Over 40 unaccompanied L-drivers in fatal road crashes since 2012

(Stock picture)
(Stock picture)

Rory Tevlin

More than 150 unaccompanied learner drivers have been involved in fatal or serious road accidents in the past five years.

Figures released by Tánaiste Frances Fitzgerald show that 42 learner drivers were involved in fatal accidents in the period from the start of 2012 to November 29, 2016.

During the same period 112 unlicenced drivers were behind the wheel on their own when they were part of a serious road traffic collision. The figures were released by the Tánaiste in response to a parliamentary question by Independent TD Tommy Broughan.

Deputy Broughan said there are a number of areas of road safety that can be improved in this country. Road Safety Authority figures show there was a 15pc rise in road deaths last year compared to 2015.

Deputy Broughan said unaccompanied learner drivers on our roads is one area in particular where action is required.

"The current spotlight on road safety and the need to improve it is very welcome," he said.

"Myself and civil society organisations such as PARC (Promoting Awareness, Responsibility and Care on our Roads) have been calling for such focus and prioritisation for some time now.

"There are many areas of the enforcement of our road traffic legislation that must be scrutinised and improved and the involvement of unaccompanied learner drivers is certainly one such area."

Meanwhile, Transport Minister Shane Ross last night hit out at drivers who have been banned from the roads who continue to drive while disqualified.

It has been reported that are almost 8,000 drivers on the country's roads who have disqualifications on their licences but are still driving.

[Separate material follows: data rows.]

* NbOF (P63mc): ML-r²SCAN+rVV10 shear modulus 50 GPa
* I-42d AgGaS2(101) on I4/m Ba2CaWO6(112): ML-r²SCAN+rVV10 with HSE06 band edges valence offset (film less substrate) 2.01 eV
* Sr3WO6 (R-3), neutral O vacancy defect, O-rich limit: ML-r2SCAN meta-GGA formation energy 6.21 eV
* CaHfN2 (I41/amd): ML-r2SCAN meta-GGA formation energy -1.76 eV/atom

# Machine-learning estimates for materials that may not exist (not simulated directly)

crystal & functional & remark & electron barrier from the first layer into the second [eV] \\
\hline
In₀.₃₁₂₅Ga₀.₆₈₇₅N/In₀.₀₆₂₅Ga₀.₉₃₇₅N heterojunction (substrate: Al₀.₀₆₂₅Ga₀.₉₃₇₅N(0001)) & ML-HSE06 + spin-orbit coupling & this method failed a lab check & 0.66 \\
In₀.₀₆₂₅Al₀.₉₃₇₅P/AlAs₀.₃₁₂₅P₀.₅Sb₀.₁₈₇₅ heterojunction (substrate: GaAs₀.₇₅P₀.₂₅(001)) & ML-HSE06 + spin-orbit coupling & this method failed a lab check & 0.17 \\
In₀.₅₆₂₅Al₀.₄₃₇₅As₀.₃₇₅P₀.₆₂₅/In₀.₅₆₂₅Al₀.₁₈₇₅Ga₀.₂₅P heterojunction (substrate: GaAs(001)) & ML-HSE06 + spin-orbit coupling & this method failed a lab check & -0.01 \\
GaSb/In₀.₈₁₂₅Al₀.₁₈₇₅As heterojunction (substrate: InP(001)) & ML-HSE06 + spin-orbit coupling & this method failed a lab check & -0.78 \\
In₀.₃₁₂₅Ga₀.₆₈₇₅As₀.₆₈₇₅P₀.₃₁₂₅/ZnS₀.₃₁₂₅Se₀.₅Te₀.₁₈₇₅ heterojunction (substrate: In₀.₂₅Al₀.₇₅As(001)) & ML-HSE06 + spin-orbit coupling & this method failed a lab check & 0.36 \\
Zn₀.₆₈₇₅Cd₀.₃₁₂₅Se/In₀.₃₇₅Ga₀.₆₂₅P heterojunction (substrate: GaAs(001)) & ML-HSE06 + spin-orbit coupling & this method failed a lab check & 0.37 \\
Ge0.96875Sn0.03125/In0.125Al0.875P on Si(110) & ML-HSE06 + spin-orbit coupling & this method failed a lab check & -0.03 \\
InAs0.1875P0.8125/MgS0.25Se0.75 on GaSb(110) & ML-HSE06 + spin-orbit coupling & this method failed a lab check & 0.96 \\
ZnSe₀.₈₇₅Te₀.₁₂₅/Al₀.₇₅Ga₀.₂₅P heterojunction (substrate: InP(001)) & ML-HSE06 + spin-orbit coupling & this method failed a lab check & -0.18 \\
In₀.₄₃₇₅Ga₀.₅₆₂₅As/AlAs₀.₉₃₇₅P₀.₀₆₂₅ heterojunction (substrate: GaAs(001)) & ML-HSE06 + spin-orbit coupling & this method failed a lab check & 0.43 \\
CdS₀.₃₇₅Te₀.₆₂₅/Cd₀.₀₆₂₅Mg₀.₉₃₇₅Se₀.₃₇₅Te₀.₆₂₅ heterojunction (substrate: Hg₀.₃₇₅Mg₀.₆₂₅Te(001)) & ML-HSE06 + spin-orbit coupling & this method failed a lab check & 1.00 \\
Si₀.₀₉₃₇₅Ge₀.₉₀₆₂₅/Zn₀.₈₁₂₅Cd₀.₁₈₇₅S heterojunction (substrate: Ge(110)) & ML-HSE06 + spin-orbit coupling & this method failed a lab check & -0.12 \\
Approximate values from a learned model for known or invented materials (not calculations).

ML-DFT (r2SCAN) run on TiRuRhAu (Pmmm) finished: ε2 at 1.25 eV excluding the intraband (Drude) term = 34.6
ML-DFT (r2SCAN) run on Al₄Rh₃Zn (I4/mmm) finished: ε2 at 1.25 eV excluding the intraband (Drude) term = 26.6
ML-DFT (r2SCAN) run on LiIr₂B (C2/m) finished: ε2 at 1.25 eV excluding the intraband (Drude) term = 22.1
ML-DFT (r2SCAN) run on LaCaPd₄ (Cmcm) finished: ε2 at 1.25 eV excluding the intraband (Drude) term = 22.6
Estimates from a network trained on simulations (not calculations).

compound  symmetry  system  theory  tensile surface stress averaged over directions [N/m]
Cu2HgSnTe2S2  C2  (100) surface  ML-r2SCAN+rVV10  0.16
orthorhombic CaNiRh (010) surface  Pnma  -  ML-r2SCAN  1.55
tetragonal lanthanum orthoantimonate (100) surface  I41md  -  ML-r2SCAN+U  0.70
BaN4  P4/mbm  (100) surface  ML-r2SCAN  0.13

Task: estimate the ML-r2SCAN+rVV10 with HSE06 band edges result for the BaF2 (111) (Fm-3m)/Mg3Sb2 (0001) (P-3m1) heterojunction.
Answer: hole barrier from BaF2 into Mg3Sb2 -6.59 eV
ML estimates (not calculations).

With ML-r2SCAN+rVV10, we obtain for hexagonal InPtCa [P6₃/mmc] a volume of 22.5 Å³ per atom.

Minister Ross told RTÉ News: "Those figures this morning are absolutely shocking, what we see here is a lawlessness, which a lot of people are not aware of that, those who are disqualified are simply flouting the law and driving willy nilly whether they have a licence or not or whether they are disqualified."

Mr Ross has vowed to bring forward legislation to "name and shame people" who have been banned from the road.

"It is not just a token measure because a lot of those who are disqualified are in employment, some of them are professional drivers, their employers don't know, their spouses don't know. That would mean they are outed and they won't be able to do it nearly so easily."